Little-endian has some nice hardware properties, because it isn't necessary to change the address due to the size of the operand.

Big Endian:
uint32 src = 0x00001234; // at address 1000, say
uint32 dst1 = src; // fetch from 1000 to get 00001234
uint16 dst2 = src; // fetch from 1000 + 2 to get 1234

Little Endian:
uint32 src = 0x00001234; // at address 1000, say
uint32 dst1 = src; // fetch from 1000
uint16 dst2 = src; // fetch from 1000

The processor doesn't have to modify register values and funk around with shifting the data bus to perform different read and write sizes with a little-endian design. Expanding the data to 64 bits has no effect on existing code, whereas the big-endian case will have to change all the pointer values.

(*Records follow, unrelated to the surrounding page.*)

orthorhombic Hf$_3$Nb$_3$Pd$_2$ (space group Immm) was studied in PBEsol, where its ΔE$_f$ equals -0.22 eV/atom.
Within PBEsol, orthorhombic Cs$_2$Mg$_3$SiAs$_4$ (space group C222) is found to have a ΔE$_f$ of -0.57 eV/atom.
SrGe2Br6 (space group C2/m) was studied in LDA (remark: doubtful: it includes the strain energy of another functional's geometry), where its ΔE$_f$ equals -1.35 eV/atom.
trigonal MgAg$_2$Te$_2$ (space group P-3m1) was studied in LDA, where its ΔE$_f$ equals -0.31 eV/atom.
Within PBEsol, monoclinic RaSe$_2$ (space group C2/c) is found to have a ΔE$_f$ of -1.31 eV/atom.
monoclinic K$_2$I$_3$Br (space group C2/m) was studied in PET-OMAD-S (machine-learned potential), where its ΔE$_f$ equals -1.10 eV/atom.
Within r2SCAN, Li2AlBSe4 (space group I-4) is found to have a ΔE$_f$ of -0.94 eV/atom.
Sr2Sc2O5 (space group C2/m) was studied in optB88-vdW (remark: doubtful: it includes the strain energy of another functional's geometry), where its ΔE$_f$ equals -3.49 eV/atom.
Within HSE06, tetragonal SrRhZnAl$_2$ (space group I4mm) is found to have a ΔE$_f$ of -0.53 eV/atom.
AlAsGeSe (space group P3m1) was studied in PBEsol+D3(BJ), where its ΔE$_f$ equals -0.30 eV/atom.
Within PBEsol, monoclinic Ba$_3$Mg$_3$Pd$_3$ZnCd$_2$ (space group Cm) is found to have a ΔE$_f$ of -0.41 eV/atom.
Within MS1, orthorhombic Mo$_2$TiSi$_3$ (space group Amm2) is found to have a ΔE$_f$ of -0.28 eV/atom.
Within LDA+SOC, orthorhombic Ga$_2$Al$_2$N$_3$As (space group Pmm2) (remark: doubtful: it includes the strain energy of another functional's geometry) is found to have a ΔE$_f$ of -0.78 eV/atom.
TaNbAl (space group I4mm) was studied in rVV10, where its ΔE$_f$ equals -0.14 eV/atom.
cubic Na$_3$NbSe$_4$ (space group I-43m) was studied in r2SCAN, where its ΔE$_f$ equals -1.16 eV/atom.
trigonal AlB$_7$P$_8$ (space group P3m1) was studied in SCAN (remark: doubtful: it includes the strain energy of another functional's geometry), where its ΔE$_f$ equals -0.37 eV/atom.
tetragonal Ta$_2$CoRu$_5$ (space group I4/mmm) was studied in SevenNet-0 (machine-learned potential), where its ΔE$_f$ equals -0.18 eV/atom.
Within vdW-DF3-opt2, monoclinic CsKH$_2$S$_2$ (space group Pm) (remark: doubtful: it includes the strain energy of another functional's geometry) is found to have a ΔE$_f$ of -0.85 eV/atom.
Within r2SCAN+SOC, orthorhombic ZrTa$_3$Ge$_2$ (space group Fmm2) is found to have a ΔE$_f$ of -0.44 eV/atom.
Within TM, orthorhombic ZrMo$_3$CN$_3$ (space group Amm2) is found to have a ΔE$_f$ of -0.54 eV/atom.
Within PBEsol, cubic ScPtBi (space group F-43m) is found to have a ΔE$_f$ of -0.96 eV/atom.
CaSn2Te3 (space group P-3m1) was studied in HSE06 (remark: doubtful: it includes the strain energy of another functional's geometry), where its ΔE$_f$ equals -0.76 eV/atom.
monoclinic Re$_2$S$_3$Se (space group Pm) was studied in r2SCAN+D3(BJ), where its ΔE$_f$ equals -0.46 eV/atom.
Within vdW-DF-cx, tetragonal Cu$_2$NiGeS$_4$ (space group I-4) (remark: doubtful: it includes the strain energy of another functional's geometry) is found to have a ΔE$_f$ of -0.40 eV/atom.
Within rVV10, CdPSeTe2 (space group C2/m) is found to have a ΔE$_f$ of -0.12 eV/atom.
rhombohedral NiZrO$_3$ (space group R-3) was studied in r2SCAN, where its ΔE$_f$ equals -2.58 eV/atom.
SrCaSi4 (space group I-4m2) was studied in PBEsol, where its ΔE$_f$ equals -0.42 eV/atom.
Within vdW-DF3-opt1, monoclinic MgCuSe$_2$ (space group Cm) (remark: doubtful: it includes the strain energy of another functional's geometry) is found to have a ΔE$_f$ of -0.60 eV/atom.
Within r2SCAN, orthorhombic Pt$_3$In$_4$ (space group Cmmm) is found to have a ΔE$_f$ of -0.52 eV/atom.
tetragonal Tl$_2$BiOF$_5$ (space group I4mm) was studied in HSE06, where its ΔE$_f$ equals -1.67 eV/atom.
orthorhombic Si$_2$GeSn (space group Pmm2) was studied in PBEsol, where its ΔE$_f$ equals 0.10 eV/atom.
TaRuIrCu (space group Pmmm) was studied in BLYP (remark: doubtful: it includes the strain energy of another functional's geometry), where its ΔE$_f$ equals -0.27 eV/atom.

To me, this seems less "chunked up" than big endian storage, where you have to jump back and forth to pick out pieces.

In any event, it seems unnecessary to use prejudicial language like "normal" and "chunked up". It's just another way of writing digits in an integer. Any competent programmer should be able to deal with both representations with equal facility.

Being unable to deal with little-endian representation is like being unable to read hexadecimal and insisting all numbers be in base-10 only. (Dotted-decimal IP numbers, anyone?)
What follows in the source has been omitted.